Last month we wrote about one of the barriers that children from historically disenfranchised backgrounds encounter: the process of enrolling in college. Kids without access to a parent or adult with college experience are often required to perform the leadership and administrative responsibilities of enrollment on their own. For many, these hurdles become insurmountable, so most of the kids receiving their baccalaureate degrees come from families in the top 20% of earners, but there’s an even bigger factor that might play a role in these disparate graduation rates: choosing what college to attend. College choice is important, especially since graduation rates can vary dramatically between institutions.
Overcoming the Odds
Understanding how one small town helped high school students find success at a prestigious institution can be a starting point for eliminating this graduation gap.
Las Animas County, Colorado is located on the border of New Mexico and is sparsely populated. Just under 16,000 people live in 5,000 square miles. But two kids from Las Animas graduated with baccalaureate degrees from Princeton University last year, Arthur MacWaters and Nicholas Ruybalid. Another Las Animas high schooler, Sally Jane Ruybalid recently enrolled and is a member of the class of 2021. She is the 30th kid to enroll in the last 54 years.
Las Animas’ advantage comes from the Mary John Goree Scholarship. The Goree Princeton scholarship is a location-based scholarship that pays a full-ride to any student from Las Animas who can gain acceptance. Every student in Las Animas knows that if they work really hard, they have a real chance to attend one of the most selective schools in the world.
Another profound fact about the students to attend Princeton from Las Animas is the graduation rate. Every single student to receive the scholarship has graduated with a degree. This happens in spite of many of the educational and social challenges experienced once they arrive at Princeton. These kids went from a county of 16,000 to an undergraduate class at Princeton of about 5,000 students, many of whom had received instruction at some of the most prestigious high schools in the country.
The Colorado Sun interviewed some of the Las Animas Princeton students about their experiences. Descriptions range from “scary,” to “overwhelming” when they describe the social and academic environment. And yet, every single one of them graduated.
Why do kids from historically disenfranchised backgrounds graduate at lower rates?
If the Las Animas students that attend Princeton are finding such success, why are so many other institutions across the country struggling to get their poorer students to graduate?

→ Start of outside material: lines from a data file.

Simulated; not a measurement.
{"formula": "LaCu4Si2", "space_group": "Cmmm", "property": "plasma frequency and Fermi velocity", "method": {"name": "r²SCAN", "program": "The DFT code and BoltzTraP2 26.3.1", "known_error": "In our tests on 28 metals, its plasma frequencies missed the measured ones by 13% in the median and were mostly too high, most of all in the magnets Fe and FeSn, at 1.7 and 2.6 times the measured."}, "notes": ["BoltzTraP2 interpolated the bands from 318 irreducible k-points. The sums over the Fermi surface are at 300 K, without spin–orbit coupling. The plasma frequency is Drude's, unscreened. All electrons are taken to have one mean free path λ, which isn't calculated. Correlations that make electrons heavier are left out."], "structure": {"cell": {"a": 4.138, "b": 12.614, "c": 4.156}, "sites": [["La", "2a", 0, 0, 0], ["Cu", "4i", 0, 0.3091, 0], ["Cu", "4j", 0, 0.1927, 0.5], ["Si", "4j", 0, 0.4003, 0.5]], "relaxed_in": "r²SCAN", "starting_structure": "a calculated one from the Alexandria database"}, "values": {"plasma_frequency_eV": 5.67, "rms_fermi_velocity_1e5_m_per_s": 8.11, "resistivity_times_mean_free_path_1e-16_ohm_m2": 12.7, "lowest_plasma_frequency_eV": 5.25, "highest_plasma_frequency_eV": 6.24, "resistivity_times_mean_free_path_along_best_axis_1e-16_ohm_m2": 11.4, "resistivity_times_mean_free_path_along_worst_axis_1e-16_ohm_m2": 14.2}, "ground_state": {"method": "r²SCAN", "program": "dft", "energy_above_hull_meV_per_atom": 44, "magnetic_order": "none"}, "notes_on_the_results": {"notes": ["The plasma frequency is 6.24 eV along b, 5.46 along a and 5.25 along c, with a root mean square of 5.67. On their own k-mesh, these sums have 0.29 states per eV and atom at the Fermi level.", "The resistivity times λ is 11.4 × 10⁻¹⁶ Ω m² along b, 12.9 along a and 14.2 along c, with a harmonic mean of 12.7."]}, "run_times": {"this_property": ["r²SCAN single point with band energies (7 atoms, 400 k-points, bands at 132 k-points): 13 s on 4 vCPUs (AMD EPYC).", "r²SCAN single point with band energies, 2 runs (7 atoms, 400 k-points): 6 s (bands at 318 k-points) and 9 s (bands at 320 k-points) on 16 vCPUs (AMD EPYC).", "BoltzTraP2, band interpolation and Boltzmann transport, 2 runs (7 atoms, 4 bands): 8 s (132 irreducible k-points) and 12 s (318 irreducible k-points) on 4 vCPUs (Intel Xeon).", "Together these used 6.2 vCPU-minutes."]}}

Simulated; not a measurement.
{"formula": "Zr6Al2P", "space_group": "P-62m", "property": "plasma frequency and Fermi velocity", "method": {"name": "r²SCAN", "program": "The DFT code and BoltzTraP2 26.3.1", "known_error": "In our tests on 28 metals, its plasma frequencies missed the measured ones by 13% in the median and were mostly too high, most of all in the magnets Fe and FeSn, at 1.7 and 2.6 times the measured."}, "notes": ["BoltzTraP2 interpolated the bands from 247 irreducible k-points. The sums over the Fermi surface are at 300 K, without spin–orbit coupling. The plasma frequency is Drude's, unscreened. All electrons are taken to have one mean free path λ, which isn't calculated. Correlations that make electrons heavier are left out."], "values": {"plasma_frequency_eV": 2.91, "rms_fermi_velocity_1e5_m_per_s": 2.91, "resistivity_times_mean_free_path_1e-16_ohm_m2": 18.3, "lowest_plasma_frequency_eV": 2.02, "highest_plasma_frequency_eV": 4.14, "resistivity_times_mean_free_path_along_best_axis_1e-16_ohm_m2": 9.83, "resistivity_times_mean_free_path_along_worst_axis_1e-16_ohm_m2": 32.0}, "structure": {"cell": {"a": 7.582, "c": 3.7}, "sites": [["Zr", "3f", 0.2543, 0, 0], ["Zr", "3g", 0.6051, 0, 0.5], ["Al", "2c", "1/3", "2/3", 0], ["P", "1b", 0, 0, 0.5]], "relaxed_in": "r²SCAN", "starting_structure": "a calculated one from the Alexandria database"}, "ground_state": {"method": "r²SCAN", "program": "dft", "energy_above_hull_meV_per_atom": 15, "magnetic_order": "none"}, "notes_on_the_results": {"notes": ["The plasma frequency is 2.02 eV in the ab plane and 4.14 along c, with a root mean square of 2.91. On their own k-mesh, these sums have 0.78 states per eV and atom at the Fermi level.", "The resistivity times λ is 32.0 × 10⁻¹⁶ Ω m² in the ab plane and 9.83 along c, with a harmonic mean of 18.3."]}, "run_times": {"this_property": ["r²SCAN single point with band energies (9 atoms, 297 k-points, bands at 49 k-points): 22 s on 4 vCPUs (AMD EPYC).", "r²SCAN single point with band energies, 4 runs (9 atoms, 297 k-points): from 10 s (bands at 120 k-points) to 18 s (bands at 320 k-points) on 16 vCPUs (AMD EPYC), summing to 57 s.", "BoltzTraP2, band interpolation and Boltzmann transport, 3 runs (9 atoms, 6 bands): from 3 s (49 irreducible k-points) to 3 s (247 irreducible k-points) on 4 vCPUs (Intel Xeon), summing to 9 s.", "Together these used 17 vCPU-minutes."]}}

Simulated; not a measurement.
{"formula": "Sc2CoIn", "space_group": "P4/mmm", "property": "vacancy", "of": {"defect": "Sc vacancy", "charge": 0}, "method": {"name": "r²SCAN supercell, relaxed in a fixed cell", "program": "dft", "known_error": "In 25 pure metals the vacancy's energy was 0.3 eV from the measured one on average and up to 1.1 eV off; no alloy or metallic compound was checked, and of magnetic compounds only two oxides, whose O vacancies were 0.3 and 0.9 eV too high."}, "notes": ["It is in a ferromagnetic supercell of 48 atoms that repeats every 10.2 Å.", "In the compound the chemical potential of Sc is at most its element's, and wherever it is lower, the vacancy costs less by as much.", "The remaining notes are on the crystal's structure and ground state.", "r²SCAN can give a metal moments that are too large, or that the real one lacks, and can choose the wrong order."], "caution": "The crystal's structure or ground state is in some doubt; see the notes after the results.", "values": {"formation_energy_with_its_atom_put_in_its_element_eV": 2.47, "the_same_with_no_atom_moved_eV": 2.94, "element_as": "hcp Sc (space group P6_3/mmc, ferromagnetic in r²SCAN, unlike the real metal; the moments lower that metal by about 40 meV per Sc atom)", "change_of_net_moment_muB": 0.2}, "structure": {"cell": {"a": 3.276, "c": 7.121}, "sites": [["Sc", "2g", 0, 0, 0.2111], ["Co", "1c", 0.5, 0.5, 0], ["In", "1d", 0.5, 0.5, 0.5]], "relaxed_in": "r²SCAN", "starting_structure": "a calculated one from the Open Quantum Materials Database"}, "ground_state": {"method": "r²SCAN", "program": "dft", "energy_above_hull_meV_per_atom": 0, "magnetic_order": "ferromagnetic", "kind_of_order_is_decided_in_this_method": false}, "notes_on_the_results": {"notes": ["Relaxing moves the nearest atoms: 4 Co by 0.19 Å outwards on average; 5 Sc by 0.08 to 0.41 Å inwards; 4 In by 0.09 Å inwards on average.", "A learned potential (PET-OMat) gave DFT its first guess, and found no other low minimum by pushing the atoms around this vacancy. From the undistorted crystal, DFT reached the same energy.", "The remaining notes are on the crystal's structure and ground state.", "The magnetic order is undecided, since the lowest states are too close to rank with confidence."]}, "run_times": {"this_property": ["The learned potential PET-OMat, relaxations of a supercell with a vacancy (47 atoms, 1 defect position): 24 s on 16 vCPUs (AMD EPYC).", "r²SCAN relaxation in a fixed cell, 3 runs (3×3×3 k-mesh, spin-polarised): from 2.6 min (48 atoms, 4 steps) to 3.3 min (47 atoms, 5 steps) on 16 vCPUs (AMD EPYC), summing to 8.8 min.", "r²SCAN single point, 3 runs (spin-polarised): from 43 s (4 atoms, 2,160 k-points) to 10 min (47 atoms, 180 k-points) on 16 vCPUs (AMD EPYC), summing to 13 min.", "r²SCAN single point (4 atoms, 324 k-points, spin-polarised): 19 s on 4 vCPUs (AMD EPYC).", "Together these used 5.9 vCPU-hours.", "Its runs, timed or not, include those on the perfect crystal, but not any shared ones behind its element's energy."]}}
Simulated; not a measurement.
{"formula": "YAgPuS4", "space_group": "Imma", "property": "effective masses", "method": {"name": "r²SCAN+rVV10 without spin–orbit coupling or phonons, as the bare bands' conductivity masses, averaged over each edge's carriers at 300 K", "program": "The DFT code and BoltzTraP2 26.3.1", "known_error": "We have no test on magnets or on bands as narrow as its electrons', whose masses depend strongly on the functional, and whose real carriers often hop as small polarons."}, "notes": ["A carrier's mass is the harmonic mean over directions.", "The distance to the next band is the least at one k-point, among the states within 0.1 eV of the edge.", "The masses are averaged over magnetic domains.", "The moments are held in their order, which a real crystal may have lost at 300 K. Another order, even of nearly the same energy, can halve or double a heavy mass.", "In reality an actinide's 5f bands are much changed by spin–orbit coupling and by correlation, which are left out, so the figures for any edge that is made of them are only a rough guide.", "The remaining notes are on the crystal's structure and ground state.", "A partly filled 5f shell has several states in r²SCAN, and a calculation can end in one that is up to 0.1 eV per atom above the lowest, with another gap and another ranking of the magnetic orders.", "r²SCAN puts the filled 5f levels of plutonium too high and the empty ones too low, so the real gap may be much wider than r²SCAN's.", "r²SCAN+rVV10 can choose the wrong magnetic order, or give one to a crystal that really has none."], "caution": "Some of these results are doubtful; see the notes after them.", "values": {"electron_mass_mₑ": 20, "electron_masses_by_direction_mₑ": {"along c": 16, "along b": 18, "along a": 33}, "electron_density_of_states_mass_mₑ": 11, "effective_density_of_conduction_states_at_300_K_per_cm3": 9.2e+20, "distance_to_the_next_conduction_band_of_its_spin_eV": 0.0, "hole_mass_mₑ": 1.8, "hole_masses_by_direction_mₑ": {"along b": 0.81, "along c": 3.7, "along a": 7.5}, "hole_density_of_states_mass_mₑ": 2.3, "effective_density_of_valence_states_at_300_K_per_cm3": 8.8e+19, "distance_to_the_next_valence_band_of_its_spin_eV": 0.14}, "structure": {"cell": {"a": 7.784, "b": 8.076, "c": 11.14}, "sites": [["Ag", "4e", 0, 0.25, 0.6332], ["Y", "4c", 0.25, 0.25, 0.25], ["Pu", "4a", 0, 0, 0], ["S", "8h", 0, 0.0157, 0.2404], ["S", "8i", 0.2319, 0.25, 0.0054]], "relaxed_in": "r²SCAN+rVV10", "starting_structure": "a calculated one from the Alexandria database"}, "ground_state": {"method": "r²SCAN+rVV10", "program": "dft", "energy_above_hull_meV_per_atom": 50, "magnetic_order": "antiferromagnetic"}, "notes_on_the_results": {"notes": ["The gap of these bands, 0.55 eV, is well under HSE06's, 1.47, so their edges may be other states than the real ones, or have other shapes.", "The magnetic cell is twice as large as the crystal's primitive cell. That folds the bands, so the next band can be the same one, brought from another wavevector.", "The remaining notes are on the crystal's structure and ground state.", "The ground state's moments on plutonium are the spins alone, without the orbital moments that spin–orbit coupling brings. The real moments on plutonium, and their order, may be quite different, or they may vanish.", "The ground state's band edges weren't searched for again with spin–orbit coupling, so its gap with that may be too wide."]}, "run_times": {"this_property": ["r²SCAN+rVV10 single point with band energies, 7 runs (28 atoms, 64 k-points, spin-polarised): from 4.8 min (bands at 160 k-points) to 20 min (bands at 188 k-points) on 16 vCPUs, summing to 70 min.", "BoltzTraP2, band interpolation and Boltzmann transport (28 atoms, 22 bands, 426 irreducible k-points): 6 s on 4 vCPUs (AMD EPYC).", "Together these used 19 vCPU-hours."]}}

Princeton has one of the highest graduation rates in the country. The university helps students plan a path to success. Less selective colleges do not always share the same pervasive culture and vision of graduation for their students, and that’s especially true with 2-year programs and for-profit institutions. 4-year nonprofit colleges and universities have higher rates of graduation overall compared to less selective for-profits.
Now many might assume that because 2-year and for-profit institutions often enroll higher proportions of students from low-income backgrounds, and may see that as the reason why they graduate fewer than 40% of students, compared to nearly 67% at four-year institutions. Lower income students are less likely to graduate, right?
Let’s put that assumption to bed. Higher ed graduation rates aren’t as closely correlated with the proportion of students below the poverty line as one might assume. The differences in graduation rates vary drastically from one institution to the next, and one variable stands out. Graduation rates are highly correlated with the resources higher education institutions commit towards getting their students to graduate.
Institutions that focus on getting students to graduate often succeed in that goal by allocating resources that will insure that outcome, which shouldn’t be a surprise, but this obvious point lays bare our biases. We assume that an institution’s graduation rate is correlated with the number of low-income students they serve, even though that is not true. People succeed within successful systems, and fail within failing systems, regardless of demographics and economics. The difference isn’t the student body’s composition, it’s the institution. The institutions that create high-quality relationships with their students to foster success often help those students achieve success.
A Simple Problem and Solution that Needs Your Assistance
Many barriers prevent low-income students from getting to college graduation, but one cause with a fairly easy solution, is to help college applicants choose institutions that support their students through graduation day.
Understanding a success story like Las Animas shows us that with a plan and guidance, all students, despite economic backgrounds, can find colleges that will support them socially, academically and financially. We need to be the bridge between strong collegiate institutions and the students we know will find success in higher education.